Fig. 4: The Ginzburg–Landau model with linearly coupled structural and magnetic degrees of freedom.

a Static OLD polarization rotation \({\varphi }_{{{{{{\rm{LD}}}}}}}\) and monoclinic angle change δβ in FePS₃ as a function of temperature. The inset shows the linear relation of these two parameters. b Evolution of Δ\({\varphi }_{{{{{{\rm{LD}}}}}}}\) (i.e., \({\eta }^{2}\left(t\right)-{\eta }^{2}\left(t \, < \, 0\right)\)), Δβ (i.e., δβ − 0.1°, 0.1° is the β change across T_N.), and Δα close to T_N. Solid lines: coupled relaxation of Δ\({\varphi }_{{{{{{\rm{LD}}}}}}}\) and Δβ based on a model with a linearly coupled term (\({\eta }^{2}\delta \beta\)).
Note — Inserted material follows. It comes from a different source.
# Surrogate-model predictions for real and hypothetical materials (not simulated directly)

We ran ML-r²SCAN with HSE06 band edges on Zr3Si2 on α-Ga2O3(0001) (remark: this method failed a lab check) and found that its Φ$_{Bn}$ is 0.06 eV. We ran ML-r²SCAN with HSE06 band edges on Nb$_3$Ga$_2$ on GaAs (110) (remark: this method failed a lab check) and found that its Φ$_{Bn}$ is 0.50 eV. When La$_2$Sn$_5$ on AlGaN$_2$ (000-1) is calculated with ML-r²SCAN with HSE06 band edges (remark: this method failed a lab check), the Φ$_{Bn}$ is 2.36 eV. We ran ML-r²SCAN with HSE06 band edges on Sc$_5$Sn$_3$ on InAlP$_2$ (001) (remark: this method failed a lab check) and found that its Φ$_{Bn}$ is 0.88 eV. When CuAl$_2$ on c-BN (110) is calculated with ML-r²SCAN with HSE06 band edges (remark: this method failed a lab check), the Φ$_{Bn}$ is 2.60 eV. We ran ML-r²SCAN with HSE06 band edges on CuAl$_2$ on O-terminated diamond (111) (remark: this method failed a lab check) and found that its Φ$_{Bn}$ is 3.14 eV. We ran ML-r²SCAN with HSE06 band edges on V2C on CdZnTe2(110) (remark: this method failed a lab check) and found that its Φ$_{Bn}$ is 0.35 eV. When Hf on Ge (111) is calculated with ML-r²SCAN with HSE06 band edges (remark: this method failed a lab check), the Φ$_{Bn}$ is 0.49 eV. When Fe3Pt on O-terminated diamond(110) is calculated with ML-r²SCAN with HSE06 band edges (remark: this method failed a lab check), the Φ$_{Bn}$ is 3.54 eV. We ran ML-r²SCAN with HSE06 band edges on IrO$_2$ on AlN (000-1) (remark: this method failed a lab check) and found that its Φ$_{Bn}$ is 4.12 eV. When Eu on GaN (10-10) is calculated with ML-r²SCAN with HSE06 band edges (remark: this method failed a lab check), the Φ$_{Bn}$ is 0.98 eV. When TiAl on Si(001), with segregated Pt is calculated with ML-r²SCAN with HSE06 band edges (remark: this method failed a lab check), the Φ$_{Bn}$ is 0.46 eV. We ran ML-r²SCAN with HSE06 band edges on LaPd$_5$ on Si (111), with segregated Ge (remark: this method failed a lab check) and found that its Φ$_{Bn}$ is 0.61 eV. When ErAu2 on GaN(10-10) is calculated with ML-r²SCAN with HSE06 band edges (remark: this method failed a lab check; 4f levels left out), the Φ$_{Bn}$ is 0.80 eV. We ran ML-r²SCAN with HSE06 band edges on Zr$_3$In on BeTe (110) (remark: this method failed a lab check) and found that its Φ$_{Bn}$ is 1.43 eV. We ran ML-r²SCAN with HSE06 band edges on Ti$_3$AlC$_2$ on 3C-SiC (110) (remark: this method failed a lab check) and found that its Φ$_{Bn}$ is 0.48 eV. When TiPt3 on GaAs(110) is calculated with ML-r²SCAN with HSE06 band edges (remark: this method failed a lab check), the Φ$_{Bn}$ is 0.59 eV. We ran ML-r²SCAN with HSE06 band edges on ScRh3 on c-BN(001) (remark: this method failed a lab check) and found that its Φ$_{Bn}$ is 3.47 eV. When Ru$_2$B$_3$ on ZnO (000-1) is calculated with ML-r²SCAN with HSE06 band edges (remark: this method failed a lab check), the Φ$_{Bn}$ is 0.04 eV. We ran ML-r²SCAN with HSE06 band edges on AuCu on Si (111) (remark: this method failed a lab check) and found that its Φ$_{Bn}$ is 0.70 eV. We ran ML-r²SCAN with HSE06 band edges on VSb$_2$ on AlN (0001) (remark: this method failed a lab check) and found that its Φ$_{Bn}$ is 1.89 eV. We ran ML-r²SCAN with HSE06 band edges on ZrRu on InAs (001) (remark: this method failed a lab check) and found that its Φ$_{Bn}$ is -0.48 eV. When LaSi on β-Ga$_2$O$_3$ (001) is calculated with ML-r²SCAN with HSE06 band edges (remark: this method failed a lab check), the Φ$_{Bn}$ is -0.15 eV. When WIr3 on β-Ga2O3(-201) is calculated with ML-r²SCAN with HSE06 band edges (remark: this method failed a lab check), the Φ$_{Bn}$ is 0.68 eV.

Dashed lines: decoupled relaxation of Δ\({\varphi }_{{{{{{\rm{LD}}}}}}}\) and Δα based on a model with a quadratically coupled term (\({\eta }^{2}\delta {\alpha }^{2}\), see “Methods”). c The relaxation time of the interlayer shearing (\({\tau }_{\beta }\)) agrees with the numerical results based on the Ginzburg–Landau model (solid curve). d Schematic of the relaxation process of OLD polarization rotation and interlayer shear. The potential energy surface is generated from Eq. (1), shown as a function of intralayer magnetic order parameter and monoclinic angle. The system is excited from the ground state (open red circle) to the excited state (solid red dot) and relaxes to the ground state by a coupled recovery of magnetic order and monoclinic angle. The green solid dot represents the partially recovered intermediate state.